● **WORK ITEM**:
In the entries that follow, find the line containing "Ag4OI2 (space group", then output exactly every line from the first through that one.

(Stored entries)
- - - - - - -

DFT results

Ag4OI2 (space group I4/mmm) by GGA-PBEsol (remark: doubtful) → density of electronic states g(E) within roughly 0.2 eV on either side of the Fermi level 0.047 states/eV per atom
Al5Cu2Ni2Rh (space group #8), [001], [010] shear strain component = +4.5% by GGA-PBEsol → density of electronic states g(E) within roughly 0.2 eV on either side of the Fermi level 0.360 states/eV per atom, strain-induced change in total energy 5.694 meV per atom, τ 2.978 GPa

Calculated properties

According to PET-OMat-S (machine-learned potential), a neutral Hf vacancy in HfTiN2 in P4/mmm (32-atom cell, from the pure elements) has a formation energy E_f of 3.1 eV.
At the GGA-PBE level, the In2PAs(11-20) surface in No. 156 (slab thickness = 6.4 Å) shows a surface energy per unit area of 0.5 J m⁻².
According to PBE+D3, InP in P4/nmm (remark: doubtful) has a total density of states (TDOS) at E_F of 0.237 states/eV per atom.
At the GGA-PBEsol level, the (100) facet of Cu2GeTe3 (copper germanium telluride) in No. 44 (slab thickness = 6.4 Å) shows a surface energy per unit area of 0.4 J m⁻².
At the r2SCAN meta-GGA level, Ga2In2AsPSb2 in No. 8 shows a cell volume per atom of 28 Å^3/atom.
At the GGA-PBE level, In2GaScO6 in No. 146 (remark: doubtful: it includes the strain energy of another functional's geometry) shows a formation energy of -2.0 eV atom⁻¹.
According to SevenNet-0 (machine-learned potential), Ga2BAl3As6 in No. 157 has a cell volume per atom of 22 Å^3/atom.
At the GGA-PBEsol level, beta-silicon nitride in No. 176 (remark: doubtful: it includes the strain energy of another functional's geometry) shows a formation energy of -1.3 eV atom⁻¹. Experiment gives it a formation enthalpy of -828 kJ/mol (powder, 298.15 K, fluorine combustion calorimetry).
According to r2SCAN+D3(BJ)-ATM, ZnSn3O4 in No. 25 has a m_h* (harmonic average over directions) of 0.556 m₀.
At the GGA-PBE level, Rh4CoFe3Sc4 in No. 10 shows an average distance d_avg from Fe to the 6 nearest atoms of 2.492 Å and an average distance d_avg from Co to the 6 nearest atoms of 2.510 Å.
At the GGA-PBE level, the neutral In vacancy (site 1 of 2) in AlGaIn2N4 in No. 82 (32-atom supercell, elemental reference states) (remark: doubtful: it includes the strain energy of another functional's geometry) shows a formation energy E_f of 5.1 eV.
At the HSE06 hybrid DFT level, TiCaBaO4 in No. 107 shows a calculated electronic band gap of 3.3 eV.
At the GGA-PBEsol level, the neutral Te vacancy (site 1 of 2) in Cd4SSeTe2 in No. 6 (32-atom supercell, elemental reference states) shows a formation energy E_f of 1.7 eV.
At the PBEsol+D3 level, a sheet of In2SeS in P-3m1 (1 layer) (remark: doubtful) shows an ionization energy of 6.2 eV.
According to RPBE, the (100) surface of MnVO4 in Cmmm (6.3 Å film) has a magnetic moment of 0.7 μB/atom.
At the revPBE level, a neutral Te antisite on the Ga site in NaCl-type gallium telluride (32-atom simulation cell) shows a near-Fermi-level density of states (DOS, window half-width ≈ 0.4 eV) of 0.386 states/eV per atom.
DFT results

DFT-r2SCAN predicts that Ba2TmRuO6 (space group Fm-3m) (at 600 K) has a lattice thermal conductivity of 3.6 W/(m K), an isotopically pure lattice thermal conductivity of 3.7 W/(m K), a lattice thermal conductivity in 100 nm grains of 2.9 W/(m K), a lattice thermal diffusivity of 1.3 mm²/s, an isochoric heat capacity of 2.75 MJ/(m³ K) and a heat capacity weighted anharmonic linewidth percent of frequency of 3.8.

r2SCAN+rVV10 gives BaCuInSe3 (barium copper indium selenide) (space group Cmcm) (for T = 300 K) a lattice thermal conductivity (a) of 1.8 W/(m K), a lattice thermal conductivity (b) of 0.84 W/(m K) and a lattice thermal conductivity (c) of 0.85 W/(m K).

First-principles data

Calculations on Ra$_{2}$ZnAs$_{2}$ (Ibam) with HSE06 yield a computed band gap of 1.24 eV. Calculations on MgSiCl (P-3m1) with r2SCAN+rVV10 yield a mass per unit volume of 2.03 g/cm3 and an atomisation energy per atom of 3.59 eV atom⁻¹.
Calculated properties

| crystal | symmetry | method | remark | Debye temperature from elastic constants [K] |
|---|---|---|---|---|
| Co3NiSi2 | P21/m | DFT (LDA) | - | 582.2 |
| La$_{4}$PN$_{3}$ | Pm-3m | PET-OMAD-S (machine-learned potential) | - | 335.8 |
| SnSi$_{3}$O$_{8}$ | P2 | rigid-ion Morse (force field) | doubtful: it relaxed to a cell whose proportions differ from the given one's by over 8% | 548.4 |
| Pb$_{2}$SeS | P4/mmm | WC | - | 214.3 |
| In$_{4}$AlAs$_{5}$ | Cm | PET-OMat-S (machine-learned potential) | - | 254.9 |
| Si$_{3}$Ge | P-4m2 | DFT-PBE | - | 524.9 |
| Cd4Te3Se | P-43m | vdW-DF-cx | - | 143.6 |
| LaLuTaAsO$_{8}$ | Cm | MACE-MPA-0 (machine-learned potential) | - | 446.7 |
| Al$_{2}$SbAs | P-4m2 | r2SCAN+D3(BJ) | - | 343.8 |
| Pb$_{2}$Sb$_{3}$AsO$_{12}$ | P312 | SevenNet-l3i5 (machine-learned potential) | - | 346.2 |
| LaYTa$_{2}$O$_{8}$ | C2 | MACE-MPA-0 (machine-learned potential) | - | 402.5 |
| Sb$_{3}$Se$_{8}$ | R-3 | DFT-PBE | doubtful: it relaxed to a cell whose proportions differ from the given one's by over 8% | 143.8 |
Calculated properties

Compound; Space group; System; Method; Remark; Highest optical phonon frequency at Γ [cm-1]
WTa5N6; P-6, No. 174; -; DFT (PBEsol); without LO-TO splitting; 685
AgCuGe2N2O2; Pm, No. 6; -; MACE-MPA-0 (machine-learned potential); without LO-TO splitting; 766
AlWO4; C2/m, No. 12; (010) plane strained biaxially by -1%; PET-OMat-S+D3(BJ) (machine-learned potential); "doubtful; without LO-TO splitting"; 858
ordered Hg0.75Cd0.25Se0.5Te0.5; R3m, No. 160; in the Hg3ZnSe2Te2 lattice; r2SCAN meta-GGA; without LO-TO splitting; 178
Ga2PdRu; Fm-3m, No. 225; -; HSE06 hybrid DFT; without LO-TO splitting; 196
InCu2; Cmcm, No. 63; (001) plane strained biaxially by +1.5%; r2SCAN meta-GGA; without LO-TO splitting; 223
Ba4Ge2SeS7; P1; -; PET-OMat-S (machine-learned potential); without LO-TO splitting; 381
Li2VI3F; Immm; -; r2SCAN meta-GGA; without LO-TO splitting; 450
L21 InNi2Ti; -; -; DFT (PBEsol); without LO-TO splitting; 223
Cd2AsI; I-42d, No. 122; at 1 GPa; r2SCAN meta-GGA; without LO-TO splitting; 253
ordered In0.6Al0.4P; I-4m2, No. 119; (001) biaxial strain, ε_∥ = +2%, ε_⊥ = 0; r2SCAN meta-GGA; without LO-TO splitting; 411
Al3ZnHf2; R-3m, No. 166; -; PET-MAD-S 1.6 (machine-learned potential); without LO-TO splitting; 473
TiRh2Al3; P4/mmm; +0.75% biaxial strain in the (001) plane; HSE06 hybrid DFT; without LO-TO splitting; 404
MoCs2O2S2; C2/c, No. 15; (001) plane strained biaxially by -3.6%; DFT (PBEsol); without LO-TO splitting; 873
ordered Mg0.5Cd0.5SiP2; I-4, No. 82; (001) biaxial strain, ε_∥ = +2.4%, ε_⊥ = 0; HISS; without LO-TO splitting; 483
FeLa2MgS6; R-3, No. 148; -; DFT (PBEsol); without LO-TO splitting; 365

Calculated properties

We ran LDA on Pd5Zn2 in I4/mmm and found that its volume is 13.6 A^3/atom.
We ran r²SCAN on PtBe2 in Fddd and found that its bulk elastic modulus is 196 GPa.
We ran r²SCAN on Zr$_7$I$_6$Br$_8$ in R3 and found that its volume is 29.6 A^3/atom.
When Ni$_7$LuO$_{12}$ in Im-3 is calculated with r²SCAN, the formation energy per atom is -1.37 eV per atom.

DFT results

Ta2Ti3NbMo10 (Amm2)
functional: r2SCAN+SOC
remark: doubtful: it includes the strain energy of another functional's geometry
enthalpy of mixing ΔH_mix from the I4/mmm end members TaNb2Mo5 and TaTi2Mo5: -5.417 meV/atom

DFT-PBEsol predicts that a neutral Zr-on-Se antisite (Zr<sub>Se</sub>) (4-fold site) in ScZr<sub>4</sub>Se<sub>8</sub> in R-3m (26 atoms per supercell) has an electronic density of states near the Fermi level (within about 0.4 eV) of 0.489 states/eV per atom.
r2SCAN+D3(BJ)-ATM predicts that a (001)-oriented TiV<sub>2</sub>Si<sub>6</sub> surface in C222 (6.4 Å thick) has a net spin moment of 0.35 μ_B/atom.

According to r²SCAN+rVV10, methoxo(methyl)bis(methylcyclopentadienyl)hafnium adsorbed on a full inhibitor layer of butanal (bound by butanal → C4H7O* + ½ H2; 3.8 per nm²), less one molecule per cell, on bare Ru(0001) surface (1.57 nm² cell) (remark: not checked against measurements) has an energy change on adsorption of the intact molecule (negative if bound) of -1.19 eV. At the optB88-vdW//r²SCAN+rVV10 level, bis(ethylcyclopentadienyl)ruthenium adsorbed on a full inhibitor layer of butyltrihydroxysilane (bound by Si(nBu)(OH)3 + H* → SiC4H11O2* + H2O; 2.8 per nm²), less one molecule per cell, on amorphous SiO2 surface with an OH density of 4.1 nm⁻² (1.45 nm² cell) (remark: not checked against measurements; one patch of a glass that a learned potential made; the slab has a lower form) shows an energy change on adsorption of the intact molecule (negative if bound) of -1.38 eV.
DFT results

r²SCAN gives the point defect Sn_In in Li2AgInCl6 (No. 146) (1/4 substitution) an energy of substitution of 1.55 eV.
AM05 predicts that Ti2Ge (No. 140) (remark: doubtful: it includes the strain energy of another functional's geometry) has an E_form of -0.63 eV/atom.
HSE06+D3 predicts that an ultrathin sheet of GaSBr (No. 31) (3-layer slab) has a CBM depth below vacuum of 4.00 eV.
HSE12s predicts that a (110) surface slab of CaMgAuIn (thickness: approx. 12 Å, indexing: ordered cell) has a theoretical bandgap energy of 0.00 eV.
GGA-PBEsol predicts that La6Pt4CuAuIn6 (No. 189) has a single-crystal elastic constant C33 of 125.9 GPa, a single-crystal elastic constant C44 of 49.61 GPa, a largest normal-mode wavenumber at the simulation cell's Brillouin-zone center of 175.9 cm⁻¹, a ΔE_mix vs. P-62m La3Pt2CuIn3 and P-62m La3Pt2AuIn3 of 0.971 meV/atom, a polycrystalline Poisson's ratio ν (Hill average) of 0.327 and a polycrystalline longitudinal elastic wave velocity vl of 3.700 km/s.
r²SCAN gives MgAu3Cu (No. 15) a cell length a of 4.743 Å, a lattice constant b of 14.85 Å and a unit-cell edge length c of 4.749 Å.
r²SCAN predicts that the (110) Nb3SiN surface (No. 63) (9.4 Å thick film) has a mean nearest-neighbour distance of 2.197 Å, a geometric slab thickness excluding atomic radii of 8.426 Å and a closest atom–atom distance of 2.039 Å.
optB86b-vdW gives the neutral point defect Ge_Si in Ge3Si2C3 (No. 42) (64-atom cell, μi = μi(pure element)) (remark: doubtful: it includes the strain energy of another functional's geometry) a defect formation energy of 0.98 eV.
SG4 gives La18Ir3Co2Ni (P-1) a density of states within about 0.4 eV of the Fermi energy of 1.185 states/eV per atom.
HSE gives Rh substituting for Mg in zinc-blende MgSe (F-43m) (1 in 27) (remark: doubtful) a theoretical widest band gap in the vicinity of the Fermi level of 2.133 eV. Measurements on undoped MgSe (zinc blende, F-43m) find a band gap of 4.05 eV (300 K).
r2SCAN+SOC gives an ultrathin sheet of MgSnGe2O6 (No. 146) (3-layer slab) (remark: doubtful) an ionization potential (IP) of 6.18 eV.
r²SCAN gives the neutral point defect V_O (next to 1 Fe and 1 Ta) in barium iron tantalate (Ba2FeTaO6) (No. 123) (30-atom cell, μi = μi(pure element)) (remark: not the ground state; doubtful: the run may have ended in a false, metastable or unconverged electronic or spin state) a defect formation energy of 4.95 eV.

CaRh4Ge6 (I-42m) was studied in r²SCAN, where its net magnetic moment μ equals 0.00 μB per atom.
The (112̄0) surface of rhombohedral GaAlSb₂ (R3m, rhombohedral) was studied in RPBE (remark: relaxed again to a volume 11% larger than its try's), where its RPBE adsorption energy of H equals 0.50 eV.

DFT results

## trigonal Ba$_{2}$Ca$_{7}$ (space group P-31m)
OFR2 results
remark: doubtful: it includes the strain energy of another functional's geometry
E$_{f}$: 0.04 eV atom⁻¹

## tetragonal Sc$_{5}$Zn$_{4}$Al (space group P4/mmm)
r²SCAN+rVV10 results
E$_{f}$: -0.44 eV atom⁻¹

## monoclinic CsTlCu$_{2}$Ti$_{2}$Se$_{6}$ (space group Pm)
PET-OMAD-S (machine-learned potential) results
E$_{f}$: -0.86 eV atom⁻¹

## Sc5PBiAs3 (space group Imm2)
PBEsol results
E$_{f}$: -1.26 eV atom⁻¹

## tetragonal Ni$_{8}$Pd$_{2}$AlGa$_{5}$ (space group I4/mmm)
PET-OMat-S (machine-learned potential) results
E$_{f}$: -0.40 eV atom⁻¹

## monoclinic Cd$_{2}$Hg$_{3}$STe$_{4}$ (space group Cm)
PBEsol results
E$_{f}$: -0.25 eV atom⁻¹

## BaBiSbB2O7 (space group R3)
HSE06 results
E$_{f}$: -2.14 eV atom⁻¹

## orthorhombic MoW$_{3}$Pt$_{8}$ (space group Immm)
PBEsol results
E$_{f}$: -0.18 eV atom⁻¹

## tetragonal PdAsO$_{4}$ (space group I4$_{1}$md)
LDA results
remark: doubtful: it includes the strain energy of another functional's geometry
E$_{f}$: -0.99 eV atom⁻¹

## Ta$_{2}$S, sheet
LDA results
E$_{f}$: -0.66 eV atom⁻¹

## orthorhombic Ba$_{2}$SrAg (space group Pnma)
MS-PBEl results
remark: doubtful: it includes the strain energy of another functional's geometry
E$_{f}$: -0.14 eV atom⁻¹

## tetragonal Rb$_{2}$PdH$_{4}$ (space group P4$_{2}$/mnm)
r²SCAN+D3(BJ) results
E$_{f}$: -0.35 eV atom⁻¹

- - - - - - -

● **YOUR SOLUTION**:
DFT results

Ag4OI2 (space group I4/mmm) by GGA-PBEsol (remark: doubtful) → density of electronic states g(E) within roughly 0.2 eV on either side of the Fermi level 0.047 states/eV per atom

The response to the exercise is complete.